EXERCISES TO COMPLETE |
1) According to the July strikes text, in which village was the compound at which missiles were fired?
2) Decide whether each of these statements agrees with the July strikes text, answering yes or no and quoting the deciding words exactly: (a) The hiatus in Yemen lasted 49 days. (b) The Imperial War Museum's main building is in North London. (c) The REMUS 600 family has been used by the US Navy's special warfare units since the early 2000s.

After an interlude of almost one month, July opened with 17 killed in  a strike in Pakistan. In Yemen, a 49 day hiatus was broken on July 28, with the deaths of six alleged fighters. The month concluded with a surge of strikes in Yemen.
 
The REMUS 600 family of unmanned underwater vehicles (UUVs) has been used by the US Navy’s special warfare units and EOD since the early 2000s. Now they are expected to play a prominent part in US operations in the Pacific:
 
 
The Imperial War Museum commissioned artist Omar Fast to make a piece about UACV pilots operating in Nevada. The resulting film, 5,000 Feet is The Best, is now showing at the Museum’s main building in Southwark, South London.
 
 
 
Strikes during the month are on the next page.
 
 
July 2, North Waziristan - 17 killed in first strike for almost one month.
 
Missiles were fired at a compound in the village of Danday Darpa Khel near Miramshah.
 
Four Haqqani Network members killed and two wounded were reported by Pakistani officials. Reuters later reported that 17 people, mostly Haqqani Network fighters, were killed. The target was not disclosed, and no senior jihadist commanders were reported dead. Later regional press reports identified as among the dead the al Qaeda commander Abu Saif al Jaziri,  Maulana Akhtar Zadran, a Haqqani Network officer,  Rana Ashraf from Sargodha and Navid Butt from Lahore.
 
The deaths were not confirmed. Al Qaeda and the Haqqani Network often do not announce the deaths of military commanders.

DATA EXCERPT |
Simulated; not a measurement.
{"formula": "NdScSb", "space_group": "I4/mmm", "property": "Mössbauer parameters", "of": {"nucleus": "121Sb"}, "method": {"name": "r²SCAN+rVV10", "program": "our DFT code", "known_error": "In our tests its isomer shifts missed 16 measured ones by 0.5 mm/s on average, and its quadrupole couplings missed 83 measured ones of various elements, three of them Sb's, by 10% in the median."}, "notes": ["The parameters are for atoms at rest. Velocities are for the γ ray of 37.13 keV. The coupling is eQVzz, for the ground level's tabulated quadrupole moment Q of −543 mb (Stone, IAEA, INDC(NDS)-0833, 2021).", "The hyperfine field rests on the calculated magnetic order, leaves out its orbital and dipolar parts, and isn't given as a value. At Sb in Pd₂MnSb it was 15% too large (Phys. Rev. C 13, OSTI 7362589).", "The isomer shift is against InSb, from the density at the nucleus by a straight line that is fitted to the measured shifts of 16 sites. In our tests that line put InSb itself at +0.47 mm/s, and not at zero. How well it ranks similar crystals hasn't been tested. Any hyperfine field from the 4f moments of Nd is left out.", "Spin–orbit coupling is left out, which can move the gradients at and beside Sb. In our tests it moved some heavy elements' by next to nothing, and Bi's in Bi₂Se₃ by over half.", "The gradients are those of the magnetic state, whose order, uneven filling of the orbitals or slight distortion can give a site a gradient or an asymmetry that the structure's symmetry forbids.", "The remaining notes are on the crystal's structure and ground state.", "Nd is calculated as trivalent, with its 4f electrons held in the core, so their moment and levels are left out. Its PAW file is pslibrary's, regenerated with an added f projector that was set by agreement with VASP.", "The ground state's values with spin–orbit coupling are our DFT code's without it, plus the changes that VASP finds in r²SCAN, since our DFT code can't add it with our PAW files that hold 4f electrons in the core.", "r²SCAN+rVV10 can give a metal moments that are too large, or that the real one lacks, and can choose the wrong order."], "values": {"sites": {"Sb": {"isomer_shift_mm_per_s": 1.85, "quadrupole_coupling_mm_per_s": -0.17, "Vzz_1e21_V_per_m2": 0.39, "asymmetry": 0, "Vzz_axis": "along c (towards a neighbouring Nd)", "contact_hyperfine_field_T": null}}}, "structure": {"cell": {"a": 4.453, "c": 16.477}, "sites": [["Nd", "4e", 0, 0, 0.1754], ["Sc", "4c", 0, 0.5, 0], ["Sb", "4e", 0, 0, 0.3735]], "relaxed_in": "r²SCAN+rVV10", "starting_structure": "a calculated one from the Materials Project"}, "ground_state": {"method": "r²SCAN+rVV10", "program": "our DFT code", "energy_above_hull_meV_per_atom": 0, "magnetic_order_without_4f_moments": "antiferromagnetic"}, "notes_on_the_results": {"notes": ["At Sb the calculation gives a contact hyperfine field of size 10.3 T.", "By Löwdin's projections, Sb's valence shell holds 1.52 s and 3.96 p electrons, of which the p orbital along the axis of Vzz holds 1.33 electrons, and the two across it 1.31 each on average. These counts move charge from anions to cations, so they compare only between sites with like neighbours, and to about 0.03 electron. In our tests an imbalance of under 0.2 electron followed the gradient poorly. In a few test crystals an s electron was worth about −19 mm/s of shift, and a p electron +1."]}, "run_times": {"this_property": ["Our DFT code, r²SCAN+rVV10 single point with electric field gradients, 2 runs (12 atoms, spin-polarised): 32 s (256 k-points) and 57 s (588 k-points) on 16 vCPUs (AMD EPYC).", "Our DFT code, r²SCAN+rVV10 single point (12 atoms, 256 k-points, spin-polarised): 34 s on 16 vCPUs (AMD EPYC).", "Together these used 33 vCPU-minutes."]}}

ANSWERS GIVEN |
1) Danday Darpa Khel, near Miramshah.

2)
(a) Yes: "In Yemen, a 49 day hiatus was broken on July 28"
(b) No: "the Museum’s main building in Southwark, South London"
(c) Yes: "has been used by the US Navy’s special warfare units and EOD since the early 2000s"